Banks use the one-year benchmark for home and car loans. They add a margin above their MCLR to price retail loans. This is the lowest benchmark rate for SBI in six years, which means the bank will offer its lowest rates since 2011. SBI in total has cut its benchmark lending rate by 200 basis points since January 2015.

After the cut in MCLR rate, SBI has brought down the home loan rate (floating) to 8.60 per cent for women borrowers and to 8.65 per cent for others on loans up to Rs 75 lakh. This means new home loan borrowers can avail floating rate loans from SBI from 8.60 per cent. Older loans get the benefit of the revised rates after their one-year lock-in ends.

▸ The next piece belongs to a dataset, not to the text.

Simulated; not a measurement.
{"formula": "ScOs2", "space_group": "P6_3/mmc", "property": "relaxed structure and ground state", "method": {"name": "rev-vdW-DF2", "program": "VASP 6.6.1", "in_general": "The crystal is relaxed with density functional theory in VASP, a plane-wave PAW code, using rev-vdW-DF2, a nonlocal van der Waals functional, with spin. DFT starts from a learned potential's guess (PET-MAD or PET-OMat) where that lies near the starting structure, and from the starting structure too where the guess goes far. A few collinear magnetic orders are tried wherever a moment survives, and the relaxation keeps the starting symmetry unless such an order lowers it. All this is at 0 K, for perfectly ordered crystals, without zero-point energy, spin–orbit coupling or a Hubbard U. VASP gives the energies, forces and stresses, and our own optimiser moves the atoms and the cell, with the stress corrected for the finite cutoff."}, "structure": {"cell": {"a": 5.195, "c": 8.488}, "sites": [["Sc", "4f", "1/3", "2/3", 0.0672], ["Os", "2a", 0, 0, 0], ["Os", "6h", 0.8266, 0.6532, 0.25]], "relaxed_in": "rev-vdW-DF2", "starting_structure": "a calculated one from the Materials Project", "before_relaxation": {"space_group": "P6_3/mmc", "cell": {"a": 5.177, "c": 8.597}, "sites": [["Sc", "4f", "1/3", "2/3", 0.067], ["Os", "2a", 0, 0, 0], ["Os", "6h", 0.8272, 0.6544, 0.25]]}}, "values": {"volume_Å3_per_atom": 16.53, "density_g_per_cm3": 14.25, "formation_energy_eV_per_atom": -0.38, "band_gap_eV": 0.0, "magnetic_order": "none"}, "notes_on_the_results": {"notes": ["Relaxed ScOs₂: space group P6_3/mmc, 12 atoms in the primitive cell, 16.53 Å³ per atom, 14.25 g/cm³", "Neighbours: Sc has 12 Os (6 at 3.03 and 6 at 3.05 Å) and 4 Sc (1 at 3.10 and 3 at 3.21 Å). Os1 has 6 Os at 2.63 Å and 6 Sc at 3.05 Å [icosahedron]. Os2 has 6 Os (2 at 2.49, 2 at 2.63 and 2 at 2.70 Å) and 6 Sc (4 at 3.03 and 2 at 3.05 Å) [icosahedron].", "Formation energy: −0.380 eV per atom, from hcp Sc (space group P6_3/mmc) and hcp Os (space group P6_3/mmc).", "Magnetism: no moments. No lower state came from starting with parallel or opposed spins.", "Band gap (rev-vdW-DF2): none, so it is a metal. The density of states at the Fermi level, averaged over about 0.1 eV, is 0.97 per eV per atom."]}, "run_times": {"this_calculation": ["VASP, rev-vdW-DF2 single point, 10 runs (12 atoms): from 75 s (144 k-points, light settings) to 5.1 min (144 k-points, spin-polarised, light settings) on 16 vCPUs, summing to 25 min.", "The learned potential PET-OMat, finite-difference Hessian to precondition DFT's relaxation, 2 runs (12 atoms): 9 to 11 s each on 4 vCPUs (AMD EPYC).", "VASP, rev-vdW-DF2 relaxation, 2 runs (12 atoms): 3.8 min (144 k-points, 3 steps) and 11 min (320 k-points, 4 steps) on 16 vCPUs.", "VASP, rev-vdW-DF2 single point with band energies (12 atoms, 320 k-points, bands at 74 k-points): 6.7 min on 16 vCPUs (AMD EPYC).", "Together these used 13 vCPU-hours."]}}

For loans above 75 lakh, the rate is 8.65 per cent for women borrowers and 8.70 per cent for others.

For fixed home loans up to Rs 30 lakh, SBI will charge an interest rate of 8.50 per cent for women borrowers (8.55 per cent for others). Under this scheme, the interest rate for the first two years will be fixed and thereafter linked to floating rate.

Other public sector lenders Punjab National Bank (PNB) and Union Bank of India (UBI) too have brought down the benchmark interest rate by up to 90 basis points. PNB has cut its one-year MCLR rate by 70 basis points to 8.45 per cent from 9.15 per cent. Similarly, Union Bank of India has reduced its MCLR by up to 90 basis points.

 New borrowers will see an increase in their eligibility with the 50 basis point drop in interest rates for a home loan. A borrower earning Rs 1 lakh was eligible for a home loan of Rs 55 lakh for 20 years if the lender capped an EMI of 50 per cent on the monthly income. The same individual can now get Rs 58 lakh for home loan. For a 25-year-loan the eligibility goes up to Rs 62 lakh from the earlier Rs 59 lakh.

For existing customers who would benefit from this, the revision in interest rates can reduce the number of years remaining to repay the loan significantly. If your tenure was hiked to 25 years for a Rs 75 lakh loan at 9.15 per cent, after the 50 bps revision it would be brought down to 22 years.